Saratoga Springs Zoning Challenge Revived

     MANHATTAN (CN) – The Second Circuit on Monday reinstated a verdict that found zoning changes improperly killed a housing project meant to help minorities and families with children in upstate New York.
     Saratoga Springs, located about 40 miles north of Albany, historically is a summer mecca for the affluent who flock to the city’s thoroughbred horse track’s seven-week meet, as well as its seasonal ballet, orchestra and other entertainment draws.
     Year-round residents, though, face a chronic shortage of affordable housing, and the need is especially keen for large families and minorities, studies have shown.
     Forty-four acres that Gail Anderson bought on the city’s outskirts, near an interstate exit, were ideal to address this problem.
     The Anderson Group, a commercial-development firm she owned with her three adult children, planned to develop 250 to 300 units of housing called Spring Run Village on the land, which was zoned for high-density residential and commercial development.
     It would include condominiums, townhouse-style apartments and small building with multiple apartments.
     Up to 60 of the rental units would be targeted for moderate- to low-income households – meeting a long-recognized need for such housing in the city.
     As the family tried to get their development off the ground in 2002, however, they learned that the city had rezoned areas near its suburban borders to low-density rural-residential development.
     The plan put parts of the city’s outskirts in a “conservation development district” that limited the residential density to no more than one structure for every two acres.
     In February 2005, a day before the Andersons were due before the city Planning Board for action on special-use permits to allow Spring Run Village, the city brought its zoning plan into compliance with New York’s Environmental Quality Review Act.
     With the rezoning now compliant, the Planning Board ruled the Andersons’ proposal withdrawn because it failed to meet the new development limits.
     Anderson and her group filed a federal complaint, alleging that the “city in the country” plan violated the Fair Housing Act.
     Saratoga Springs countered that its efforts had a legitimate purpose in bringing the zoning code into compliance with the comprehensive plan it adopted in 2001.
     After a nine-day trial in 2010, a federal jury in Albany credited the Anderson Group’s claims of disparate-impact discrimination and perpetuation of segregation.
     The jury said Saratoga Springs was liable only as to disparate impact, however, a claim that meant its actions had an unintended adverse effect on protected groups.
     Finding that the rezoning furthered a legitimate governmental interest, the jury said the city was not liable on the segregation claim.
     Though the jury awarded $1 million in compensatory damages, U.S. District Judge Gary Sharpe ordered a new trial a year later, and the next jury sided with the city in 2012.
     Saratoga Springs said the new trial was necessary since the first jury had split on liability, but the Andersons contended that the city should have pointed out the inconsistencies before the first jury was dismissed.
     Agreeing that Saratoga Springs should have objected to the perceived inconsistencies in the verdict before the jury was discharged, a three-judge panel with the Second Circuit agreed Monday that it was erroneous for the District Court to grant Saratoga Springs a new trial a year after the verdict.
     “It is well established that a party waives its objections to any inconsistency in a jury verdict if it fails to object to the verdict prior to the excusing of the jury,” Judge Peter Hall wrote for the Manhattan-based court, citing circuit precedent.
     At no point was the jury told that its findings needed to be consistent, the panel found.
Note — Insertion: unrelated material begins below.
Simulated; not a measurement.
{"formula": "NaC6O2Br4", "space_group": "P2_1/c", "property": "lattice thermal conductivity", "of": {"temperature_K": 300}, "method": {"name": "the phonons' Boltzmann equation with three-phonon, four-phonon and isotope scattering but none by spins, and wave-like tunnelling between branches, on forces from r²SCAN+rVV10", "program": "The DFT code, phono3py 4.13 and FourPhonon 1.3, with our own scripts for the force constants", "known_error": "In our test of r²SCAN+rVV10 near 300 K on 14 crystals of layers or chains, and none of molecules, it was typically a factor of 1.4 from the measured value, and mostly too high. None of those was a metal or a magnet, or held hydrogen."}, "notes": ["The conductivity is a mean over directions, for the perfect lattice as it is at 0 K, whether or not that survives to this temperature.", "The strongest bonds set the cubic forces' share, which says little of a loosely held atom.", "The carriers' medians are weighted by the heat that each mode carries, and that of the free path needn't be the product of the other two. These medians follow whichever modes still carry the heat, so more scattering can raise them.", "Branches are counted from the lowest at each wavevector.", "The phonons' mesh has 195 wavevectors, and a listed mode's share of the heat is that of all its equivalent wavevectors together. The modes nearest Γ also stand for the longer waves that the mesh misses, so their shares, and those of the lowest frequencies, depend on the mesh. The four-phonon rates are sampled at random, so the lifetime and share of a mode that is scattered mostly that way can be far off.", "Tunnelling between branches is in the conductivity, and is left out of the shares of the heat and of the medians.", "An element's sites are numbered in the order in which the structure lists them.", "The heat capacity and the diffusivity too are the vibrations' alone.", "Wavevectors q are in the reciprocal axes of the conventional cell.", "The remaining notes are on the crystal's structure and ground state.", "r²SCAN+rVV10 can choose the wrong magnetic order, or give one to a crystal that really has none."], "caution": "Some of these results are doubtful; see the notes after them.", "structure": {"cell": {"a": 8.131, "b": 3.673, "c": 16.388, "beta": 111.8}, "sites": [["Na", "2a", 0, 0, 0], ["C", "4e", 0.3118, 0.0057, 0.4835], ["C", "4e", 0.3796, 0.6337, 0.9194], ["C", "4e", 0.4429, 0.1415, 0.5646], ["O", "4e", 0.1492, 0.0063, 0.4699], ["Br", "4e", 0.2072, 0.706, 0.3131], ["Br", "4e", 0.3537, 0.183, 0.1479]], "relaxed_in": "r²SCAN+rVV10", "starting_structure": "a measured one from the Crystallography Open Database"}, "values": {"conductivity_W_per_m_K": 0.85, "conductivity_by_axis_W_per_m_K": {"a": null, "b": 1.3, "c": null}, "principal_conductivities_W_per_m_K": [null, null, 1.3], "isotopically_pure_conductivity_W_per_m_K": 0.86, "conductivity_in_100_nm_grains_W_per_m_K": 0.78, "frequency_below_which_heat_is_carried_in_100_nm_grains_cm-1": {"50%": 47, "90%": 130}, "percent_of_heat_by_the_lowest_three_branches_in_100_nm_grains": 34, "lattice_thermal_diffusivity_mm2_per_s": 0.55, "isochoric_heat_capacity_MJ_per_m3_K": 1.56, "heat_carriers": {"median_free_path_nm": 5.2, "median_speed_km_per_s": 1.4, "median_lifetime_ps": 4.0, "percent_of_heat_capacity_that_carries_half_the_heat": 3.5}, "frequency_below_which_heat_is_carried_cm-1": {"50%": 43, "90%": 117}, "percent_of_heat_by_frequency_cm-1": {"0 to 20": 16, "20 to 40": 31, "40 to 60": 18, "60 to 80": 16, "80 to 100": 7, "100 to 120": 2, "120 to 140": 1, "140 to 160": 2, "160 to 180": 1, "180 to 200": 1, "over 200": 4}, "percent_of_heat_by_branch": {"1": 13, "2": 14, "3": 11, "4": 4, "5": 7, "6": 4, "7 to 78": 47}, "modes_that_carry_the_most_heat": [{"branch": 3, "at": "q = (0, 1/13, 0)", "equivalent_wavevectors": 2, "frequency_cm-1": 22, "speed_km_per_s": 3.1, "lifetime_ps": 15, "percent_of_heat": 3.0}, {"branch": 2, "at": "q = (1/5, 1/13, 0)", "equivalent_wavevectors": 4, "frequency_cm-1": 24, "speed_km_per_s": 2.2, "lifetime_ps": 13, "percent_of_heat": 2.7}, {"branch": 2, "at": "q = (1/5, 1/13, −1/3)", "equivalent_wavevectors": 4, "frequency_cm-1": 24, "speed_km_per_s": 1.6, "lifetime_ps": 17, "percent_of_heat": 1.9}, {"branch": 1, "at": "q = (1/5, 0, 0)", "equivalent_wavevectors": 2, "frequency_cm-1": 14, "speed_km_per_s": 1.5, "lifetime_ps": 26, "percent_of_heat": 1.6}, {"branch": 1, "at": "q = (0, 1/13, 0)", "equivalent_wavevectors": 2, "frequency_cm-1": 11, "speed_km_per_s": 1.5, "lifetime_ps": 30, "percent_of_heat": 1.5}, {"branch": 2, "at": "q = (0, 1/13, 1/3)", "equivalent_wavevectors": 4, "frequency_cm-1": 18, "speed_km_per_s": 1.8, "lifetime_ps": 12, "percent_of_heat": 1.5}, {"branch": 1, "at": "q = (0, 1/13, 1/3)", "equivalent_wavevectors": 4, "frequency_cm-1": 16, "speed_km_per_s": 1.6, "lifetime_ps": 14, "percent_of_heat": 1.5}, {"branch": 1, "at": "q = (0, 0, 1/3)", "equivalent_wavevectors": 2, "frequency_cm-1": 11, "speed_km_per_s": 1.5, "lifetime_ps": 25, "percent_of_heat": 1.4}], "heat_capacity_weighted_anharmonic_linewidth_percent_of_frequency": 3.6, "cubic_forces_at_classical_thermal_displacements_percent_of_harmonic": 12, "four_phonon_percent_of_heat_carrying_phonons_scattering": 15, "tunnelling_percent_of_conductivity": 16}, "ground_state": {"method": "r²SCAN+rVV10", "program": "dft", "energy_above_hull_meV_per_atom": 324, "magnetic_order": "antiferromagnetic"}, "notes_on_the_results": {"notes": ["The force constants were fitted to the forces in 36 randomly displaced supercells, without the long-range forces of Born charges, which couldn't be calculated.", "The direction of the lowest principal value lies 3° from the normal to a and b.", "The lowest value by direction isn't settled, since much of it is tunnelling between modes, which this method overestimates across weakly bound layers or chains. So only the highest counts as a value.", "The forces are those of the antiferromagnetic state that was calculated, at 0 K. Its spins then have less symmetry than the crystal, so the fit averages the force constants over their domains, and misses the harmonic forces by 0.9%. Heat that the spins carry is left out, and so is their scattering of phonons. That scattering would lower the lattice's part, above all where the spins are disordered. In our test at 300 K, MnF₂, MnO and MnTe, and NiO and Fe₂O₃ with a U, came out at 0.7 to 1.4 times their measured conductivities, but Cr₂O₃ at 3.4 times.", "The conductivity would be 18% higher without four-phonon scattering, and 2% lower in the relaxation-time approximation.", "Our own correction for the longest sound waves, which phono3py's mesh samples poorly, gives 9% of the conductivity.", "The grains' walls are taken to scatter every phonon. The conductivity in grains includes 0.13 W/(m K) of tunnelling, which was calculated again with the walls' scattering added to the modes' widths.", "Tunnelling isn't calculated again for the mean values without four-phonon scattering and with one isotope of each element, but is held at 0.13 W/(m K).", "By the fitted force constants, the lowest optical mode at Γ is 30 cm⁻¹, moving the atoms mostly along b, with 67% of its kinetic energy on Br (36% on Br1 and 32% on Br2) and 17% on C; and the lowest mode of the waves that double the cell, at q = (1/2, 0, 0), is 15 cm⁻¹, with 81% of its kinetic energy on Br (42% on Br1 and 39% on Br2). Under 40 cm⁻¹ the fit can be off by tens of cm⁻¹, and can hide a weak instability. A mode can be low because its atoms are heavy, so these shares needn't show which atom is held most loosely.", "A separate calculation of its harmonic spectrum, by frozen waves, found no imaginary mode at its own wavevectors.", "The remaining notes are on the crystal's structure and ground state.", "Where a spin is spread over several atoms, as here, the gap in r²SCAN+rVV10 was typically about half of HSE06's in our tests."]}, "run_times": {"this_property": ["Drawing of randomly displaced supercells: 5 s on 4 vCPUs (AMD EPYC).", "r²SCAN+rVV10 single point, 40 runs (spin-polarised): from 25 s (156 atoms, 2 k-points) to 4.3 min (260 atoms, 2×2×2 k-mesh) on 16 vCPUs (AMD EPYC), summing to 50 min.", "PBEsol single point, 3 runs: from 9 s (26 atoms, 80 k-points) to 18 s (52 atoms, 15 k-points, spin-polarised) on 16 vCPUs (AMD EPYC), summing to 39 s.", "PBEsol relaxation, 3 runs (52 atoms): from 19 s (50 k-points, 2 steps) to 41 s (50 k-points, 6 steps) on 16 vCPUs (AMD EPYC), summing to 1.7 min.", "PBEsol single point with band energies (26 atoms, 108 k-points, bands at 148 k-points): 17 s on 16 vCPUs (AMD EPYC).", "phono3py and FourPhonon, phonon Boltzmann transport with three-phonon scattering and randomly sampled four-phonon processes, after a fit of force constants to given forces (26 atoms, 195 three-phonon q-points): 8.8 min on 16 vCPUs (AMD EPYC).", "Together these used 16 vCPU-hours."]}}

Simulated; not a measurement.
{"material": "amorphous Hf₃₈Al₃₆Zr₂₆ oxide", "family": "amorphous high-κ oxides", "design": {"base": "Zr", "second": "Hf", "second_percent": 38, "third": "Al", "third_percent": 36, "fourth": null, "fourth_percent": 0, "nitrogen": 0}, "nominal_atomic_percent": {"Al": 12.77, "Hf": 13.48, "O": 64.54, "Zr": 9.22}, "method": "One cell of this glass, which learned potentials quenched from the melt and DFT then relaxed. One cell's values scatter about the glass's. Springs kept the hot anions from pairing. So fast a quench leaves more disorder than a real glass has, and the composition may really crystallise or unmix. VASP then calculated the cells in r²SCAN+rVV10 at one k-point, without spin. A cell counts as relaxed if no force is over 0.15 eV/Å. A learned potential proposes how the ions follow a strain or a field, and directions in which it slides are pinned. That can leave one cell's modulus a fifth too high. The moduli are Voigt's averages, an upper bound. Neighbours are counted within 1.32 times the cation's usual distance to its three nearest anions, and their means are over the cations. The mean bond length averages each kind of bond's median. The formation energy is from the elements' crystals and molecules, whose runs had their own cutoff and k-meshes, with no correction. The electrons' responses are plain r²SCAN's. The spectrum is of independent electrons on a finer mesh, with the empty bands raised by HSE06's shift. Tauc's line is fitted where α is 30,000 to 200,000 per cm, and no gap is given where it ends well below the cells' lowest transitions. The index is at 633 nm, from ε∞ in a finite field, with that spectrum's dispersion.", "check_against_measurements": {"summary": "Against measurements on dense films and bulk glasses of oxides and oxynitrides, this method's mean error, and its root-mean-square error in a change, were: density 1% low and 5% (45 cases); Young's modulus 18% low and 21% (29 cases); index 1% high and 3% (34 cases); dielectric constant κ 3% low and 37% (76 cases); Tauc gap 13% low and 23% (31 cases, and 1 with no value). Over amorphous materials of all sorts, they were 1% high and 2% for 50 bond lengths, and 1% high and 13% for 53 coordination numbers. No formation energy or thermal conductivity was compared.", "properties": {"density": {"bar": "met", "least_change_taken_as_resolved": "12%"}, "Young's modulus": {"bar": "missed, with an error in a change of 21% (23% among films), against a bar of 11% and 64% for predicting no change", "least_change_taken_as_resolved": "26%"}, "refractive index": {"bar": "missed, with an error in a change of 4.1% among films, against a bar of 3.5% and 19% for predicting no change", "least_change_taken_as_resolved": "7%"}, "dielectric constant κ": {"bar": "missed, with an error in a change of 37% (45% among films), against a bar of 15% and 90% for predicting no change", "least_change_taken_as_resolved": "57%"}, "Tauc gap": {"bar": "missed, with an error in a change of 23%, against a bar of 9% and 39% for predicting no change", "least_change_taken_as_resolved": "26%"}, "mean bond length": {"bar": "missed, with an error in a change of 2.7% among films, against a bar of 2% and 22% for predicting no change", "least_change_taken_as_resolved": "4%"}, "mean coordination number": {"bar": "missed, with an error in a change of 13% (15% among films), against a bar of 10% and 69% for predicting no change", "least_change_taken_as_resolved": "17%"}}}, "atoms_in_the_cell": {"Al": 12, "Hf": 13, "O": 62, "Zr": 9}, "density_g_per_cm3": 6.578, "youngs_modulus_gpa": 146.049, "mean_coordination": 5.853, "mean_bond_length_angstrom": 2.038, "formation_energy_ev_per_atom": -3.536, "static_dielectric_constant": 18.449, "refractive_index": 2.014, "tauc_gap_ev": 5.213, "bulk_modulus_gpa": 132.624, "shear_modulus_gpa": 55.47, "electronic_dielectric_constant": 3.944, "hse06_gap_between_levels_at_gamma_ev": 4.894, "failures": [], "structure_from_the_learned_potential": {"cubic_cell_side_angstrom": 10.429, "positions_angstrom": {"Al": [[7.681, 3.316, 2.626], [0.23, 10.028, 1.273], [1.779, 8.346, 7.339], [10.31, 6.863, 9.078], [3.039, 3.59, 0.626], [5.862, 5.035, 1.031], [8.572, 9.601, 9.667], [10.386, 9.979, 6.103], [1.449, 4.181, 8.793], [9.429, 0.891, 3.518], [7.134, 5.934, 4.169], [1.667, 5.419, 4.654]], "Hf": [[7.005, 9.851, 6.692], [3.415, 0.927, 6.618], [6.726, 6.347, 8.077], [5.14, 7.603, 2.411], [8.566, 1.861, 8.09], [4.442, 7.936, 5.538], [0.811, 6.362, 1.459], [1.613, 8.693, 3.922], [5.523, 2.635, 9.008], [1.585, 1.759, 3.54], [6.641, 0.142, 3.408], [8.716, 4.611, 10.129], [3.486, 0.344, 1.196]], "O": [[4.124, 2.596, 7.457], [0.284, 5.181, 9.766], [0.127, 1.107, 2.174], [4.542, 6.232, 1.12], [9.197, 8.145, 9.142], [2.955, 6.223, 5.565], [9.581, 0.616, 9.309], [1.408, 7.411, 10.311], [7.593, 2.933, 9.481], [4.05, 8.902, 0.674], [3.176, 8.179, 8.419], [6.601, 8.927, 2.12], [6.914, 5.454, 10.07], [4.85, 4.055, 5.149], [1.91, 3.701, 4.294], [5.536, 7.589, 9.279], [6.003, 9.39, 4.923], [5.946, 3.659, 2.218], [1.857, 4.19, 7.049], [8.844, 0.317, 6.532], [4.98, 6.61, 6.95], [2.644, 9.02, 5.86], [1.468, 1.531, 6.677], [1.371, 6.598, 3.401], [8.552, 9.774, 3.693], [4.72, 3.809, 0.026], [3.605, 8.188, 3.597], [10.406, 2.902, 8.336], [10.16, 2.306, 4.38], [8.939, 9.59, 0.951], [3.008, 2.407, 1.989], [8.71, 3.146, 6.515], [7.581, 8.001, 6.914], [9.295, 6.49, 1.064], [3.043, 5.261, 8.855], [6.653, 1.736, 7.326], [5.878, 4.386, 7.756], [0.737, 9.726, 7.662], [2.112, 2.818, 9.762], [3.054, 0.3, 8.492], [6.838, 6.263, 2.263], [7.026, 9.991, 8.82], [8.802, 3.856, 1.449], [8.564, 7.003, 4.139], [2.251, 5.042, 1.148], [0.042, 5.238, 5.431], [0.607, 0.077, 4.526], [0.708, 6.954, 7.541], [2.336, 10.277, 2.751], [7.94, 1.618, 2.852], [5.011, 0.832, 2.472], [4.909, 0.972, 10.073], [1.576, 0.064, 0.215], [0.333, 8.496, 2.252], [0.064, 8.3, 5.466], [4.942, 9.787, 7.041], [6.129, 1.833, 4.675], [8.798, 5.82, 8.207], [3.331, 1.455, 4.643], [7.586, 4.194, 4.12], [7.377, 5.625, 6.041], [5.566, 6.808, 4.262]], "Zr": [[0.29, 3.269, 6.082], [9.317, 6.733, 6.19], [1.185, 1.03, 8.864], [8.482, 7.984, 2.332], [3.852, 4.83, 6.845], [6.779, 3.519, 5.935], [3.372, 6.872, 9.932], [4.643, 2.691, 3.607], [4.837, 9.494, 9.087]]}}, "structure_relaxed_by_dft": {"cubic_cell_side_angstrom": 10.401, "positions_angstrom": {"Al": [[7.692, 3.327, 2.621], [0.209, 9.982, 1.253], [1.729, 8.261, 7.243], [10.29, 6.85, 9.132], [3.036, 3.596, 0.61], [5.842, 5.007, 1.006], [8.54, 9.556, 9.619], [0.146, 10.142, 6.163], [1.438, 4.151, 8.753], [9.405, 0.866, 3.511], [7.153, 5.948, 4.197], [1.628, 5.432, 4.677]], "Hf": [[7.031, 9.853, 6.636], [3.388, 0.831, 6.558], [6.699, 6.32, 8.058], [5.119, 7.574, 2.403], [8.543, 1.842, 8.09], [4.452, 7.93, 5.54], [0.788, 6.324, 1.473], [1.607, 8.68, 3.91], [5.485, 2.597, 8.954], [1.56, 1.783, 3.49], [6.613, 0.156, 3.367], [8.698, 4.577, 10.082], [3.475, 0.341, 1.187]], "O": [[4.099, 2.543, 7.394], [0.296, 5.137, 9.756], [0.11, 1.092, 2.139], [4.543, 6.211, 1.1], [9.147, 8.111, 9.032], [2.887, 6.261, 5.618], [9.556, 0.606, 9.324], [1.381, 7.399, 10.298], [7.544, 2.905, 9.47], [4.023, 8.862, 0.667], [3.16, 8.128, 8.333], [6.555, 8.915, 2.098], [6.897, 5.43, 10.041], [4.828, 4.073, 5.112], [1.877, 3.727, 4.272], [5.507, 7.558, 9.254], [5.99, 9.391, 4.896], [5.952, 3.664, 2.208], [1.858, 4.092, 7.01], [8.883, 0.329, 6.538], [4.972, 6.575, 6.922], [2.677, 9.118, 5.848], [1.322, 1.353, 6.589], [1.343, 6.587, 3.411], [8.504, 9.738, 3.672], [4.715, 3.787, 0.013], [3.594, 8.153, 3.605], [10.377, 2.881, 8.324], [10.104, 2.317, 4.343], [8.902, 9.518, 0.928], [2.991, 2.42, 1.975], [8.669, 3.158, 6.532], [7.527, 7.982, 6.883], [9.266, 6.507, 0.973], [3.026, 5.225, 8.818], [6.64, 1.715, 7.29], [5.846, 4.352, 7.729], [0.766, 9.643, 7.759], [2.116, 2.801, 9.737], [3.068, 0.315, 8.475], [6.85, 6.282, 2.274], [7.019, 9.978, 8.768], [8.833, 3.887, 1.469], [8.588, 7.025, 4.163], [2.267, 5.054, 1.144], [0.008, 5.242, 5.45], [0.563, 0.077, 4.445], [0.704, 6.854, 7.578], [2.353, 10.266, 2.762], [7.924, 1.621, 2.827], [4.979, 0.854, 2.458], [4.911, 0.945, 10.047], [1.578, 0.039, 0.231], [0.342, 8.47, 2.243], [0.234, 8.334, 5.595], [4.949, 9.777, 7.004], [6.114, 1.835, 4.655], [8.76, 5.779, 8.204], [3.286, 1.501, 4.637], [7.577, 4.203, 4.115], [7.372, 5.612, 6.046], [5.577, 6.812, 4.272]], "Zr": [[0.243, 3.267, 6.045], [9.313, 6.776, 6.257], [1.185, 0.995, 8.877], [8.431, 7.948, 2.324], [3.838, 4.797, 6.821], [6.759, 3.51, 5.915], [3.345, 6.858, 9.889], [4.621, 2.695, 3.588], [4.825, 9.462, 9.044]]}}, "run_times": ["melt and quench on the learned potential PET-MAD-S 1.6 (with VASP's single points, to correct its pressure), 6 runs (96 to 104 atoms): 3,012 to 6,891 s each on 4 vCPUs (AMD EPYC, Intel Xeon).", "r²SCAN+rVV10 relaxation in VASP, 6 runs (96 to 104 atoms): 223 to 535 s each on 16 vCPUs (AMD EPYC, Intel Xeon).", "r²SCAN response to a field in VASP, 4 runs (96 to 104 atoms): 788 to 1,906 s each on 16 vCPUs (AMD EPYC).", "r²SCAN+rVV10 force constants in VASP, 4 runs (96 to 104 atoms): 300 to 639 s each on 16 vCPUs (AMD EPYC).", "r²SCAN+rVV10 elastic constants in VASP, 6 runs (96 to 104 atoms): 553 to 1,159 s each on 16 vCPUs (AMD EPYC, Intel Xeon).", "HSE06 levels in VASP, 4 runs (96 to 104 atoms): 114 to 300 s each on 16 vCPUs (AMD EPYC, Intel Xeon).", "r²SCAN optical spectrum in VASP, 4 runs (96 to 104 atoms): 353 to 819 s each on 16 vCPUs (AMD EPYC)."]}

Because that inconsistency did not rise to the level of fundamental error, “the district court committed a reversible error when it granted the city’s motion for a new trial on that ground,” Hall wrote.
     Though Monday’s ruling reinstates the 2010 verdict for the Anderson Group on the disparate-impact claim, Hall and his colleagues declined to also reinstate the award of $1 million in damages.
     The judges found $900,000 of the award speculative, based on what the Andersons expected they could receive in tax credits if they went ahead with Spring Run Village’s affordable-housing units.
     Instead, the panel found more appropriate the remaining $100,000 in damages authorized by the jury, $81,000 of which covered actual development costs and the rest representing claimed damage to the Andersons’ reputation.
     Unless the Andersons accept the reduced award of $100,000, the issue of damages must be remanded for a new trial, the ruling states.
     Second Circuit Judge Barrington Parker and U.S. District Judge Kiyo Matsumoto, sitting by designation from Brooklyn, concurred.
     The Andersons have not yet decided whether to accept the reduced damages award or seek a new trial on that issue, their attorney said.
     “The Anderson Group will have to consider how the evidence related to damages will fit into the rubric set forth by the Second Circuit,” Reed Colfax, of Relman, Dane & Colfax in Washington, D.C., said in an email.